A nonpartisan group of lawmakers is calling for a day-care center to be established in or near the Diet building for the benefit of politicians and government officials with kids. The day-care center should also be set up for mothers with small children who want to sit in on Diet sessions or lobby politicians, they said. Children under 10 are currently not allowed to attend Diet committee sessions.
According to a survey conducted by the group in mid-May, more than half of roughly 1,800 officials working in and around the Diet in Nagata-cho said they believe it is necessary to establish a day-care facility.
Former Posts Minister Seiko Noda, who heads the group, said there are many workers in Nagata-cho who want to manage both work and child-rearing.
“I was surprised to learn that there was no nursery here when I came back from my hometown to attend the extraordinary session (in September),” said Satoru Ienishi, a House of Representatives member of the Democratic Party of Japan who became a father last July.
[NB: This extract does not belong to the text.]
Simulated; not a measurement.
{"formula": "AgCu2MgO2(SeO4)2", "space_group": "P1", "property": "effective masses", "method": {"name": "r²SCAN without spin–orbit coupling or phonons, as the bare bands' conductivity masses, averaged over each edge's carriers at 300 K", "program": "The DFT code and BoltzTraP2 26.3.1", "known_error": "We have no test on magnets or on bands as narrow as its holes', whose masses depend strongly on the functional, and whose real carriers often hop as small polarons."}, "notes": ["A carrier's mass is the harmonic mean over directions.", "The distance to the next band is the least at one k-point, among the states within 0.1 eV of the edge.", "The moments are held in their order, which a real crystal may have lost at 300 K. Another order, even of nearly the same energy, can halve or double a heavy mass.", "The remaining notes are on the crystal's structure and ground state.", "r²SCAN binds monovalent Cu in oxides too weakly against divalent Cu and the metal, by about 0.1 eV for each Cu atom in our test against measurement. So it makes Cu₂O unstable against CuO and Cu, though the real one is stable.", "r²SCAN can choose the wrong magnetic order, or give one to a crystal that really has none."], "caution": "Some of these results are doubtful; see the notes after them.", "values": {"electron_mass_mₑ": 2.9, "electron_masses_by_direction_mₑ": {"at 13° from [110]": 1.3, "at 20° from a": 4.7, "at 6° from the normal to the ab plane": 20}, "electron_density_of_states_mass_mₑ": 3.4, "effective_density_of_conduction_states_at_300_K_per_cm3": 1.6e+20, "distance_to_the_next_conduction_band_of_its_spin_eV": 0.13, "hole_mass_mₑ": 4.5, "hole_masses_by_direction_mₑ": {"at 2° from [110]": 1.8, "at 18° from [1−10]": 12, "at 18° from the normal to the ab plane": 35}, "hole_density_of_states_mass_mₑ": 7.5, "effective_density_of_valence_states_at_300_K_per_cm3": 5.1e+20, "distance_to_the_next_valence_band_of_its_spin_eV": 0.07}, "structure": {"cell": {"a": 5.758, "b": 5.945, "c": 7.307, "alpha": 101.89, "beta": 100.67, "gamma": 113.95}, "sites": [["Ag", "1a", 0, 0, 0], ["Cu", "1a", 0.0933, 0.1413, 0.5744], ["Cu", "1a", 0.5907, 0.6344, 0.5561], ["Mg", "1a", 0.0265, 0.5434, 0.3927], ["Se", "1a", 0.506, 0.9392, 0.244], ["Se", "1a", 0.6758, 0.3255, 0.8627], ["O", "1a", 0.2709, 0.4853, 0.5942], ["O", "1a", 0.3163, 0.0814, 0.271], ["O", "1a", 0.3482, 0.1734, 0.8133], ["O", "1a", 0.399, 0.7078, 0.3558], ["O", "1a", 0.4936, 0.8121, 0.0238], ["O", "1a", 0.7752, 0.5667, 0.7606], ["O", "1a", 0.7856, 0.1244, 0.7729], ["O", "1a", 0.8157, 0.1637, 0.3751], ["O", "1a", 0.823, 0.4652, 0.0982], ["O", "1a", 0.9027, 0.7832, 0.5004]], "relaxed_in": "r²SCAN", "starting_structure": "a calculated one from the Materials Project"}, "ground_state": {"method": "r²SCAN", "program": "dft", "energy_above_hull_meV_per_atom": 108, "magnetic_order": "antiferromagnetic", "kind_of_order_is_decided_in_this_method": false}, "notes_on_the_results": {"notes": ["The gap of these bands, 0.42 eV, is well under HSE06's, 1.79, but HSE06 can overstate the gaps of such compounds, so either may be the nearer.", "The real crystal may be a metal, without these band edges.", "The magnetic cell is twice as large as the crystal's primitive cell. That folds the bands, so the next band can be the same one, brought from another wavevector.", "The remaining notes are on the crystal's structure and ground state.", "The crystal's relaxation began in space group Cm with 16 atoms in the primitive cell, and didn't keep that symmetry.", "Against the structure on which the magnetic orders were first compared, the lowest one's relaxation strains the crystal by up to 4.7% and shifts atoms by up to 0.51 Å.", "Without a U, the gap in r²SCAN of a compound with moments on an open d shell can be several times too narrow."]}, "run_times": {"this_property": ["r²SCAN single point with band energies, 6 runs (32 atoms, 128 k-points, spin-polarised): from 66 s (bands at 1 k-point) to 6.3 min (bands at 320 k-points) on 16 vCPUs (AMD EPYC), summing to 22 min.", "BoltzTraP2, band interpolation and Boltzmann transport (32 atoms, 14 bands, 447 irreducible k-points): 8 s on 4 vCPUs (AMD EPYC).", "Together these used 5.9 vCPU-hours."]}}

During the group’s first meeting earlier this week, a member of a women’s group brought up the case of a mother who wanted to attend a Diet committee with her three children.
She said that while the woman was listening to the session, a Diet guard — with a rattle in hand — had to take care of her children: a 6-year-old, 4-year-old and 7-month-old.
However, critics of the idea charge that politicians would be using taxpayers’ money solely for their own interests.
In a related move, the Education Ministry will start a day-care center in October next to its building to care for infants whose parents work in the Kasumigaseki administrative district.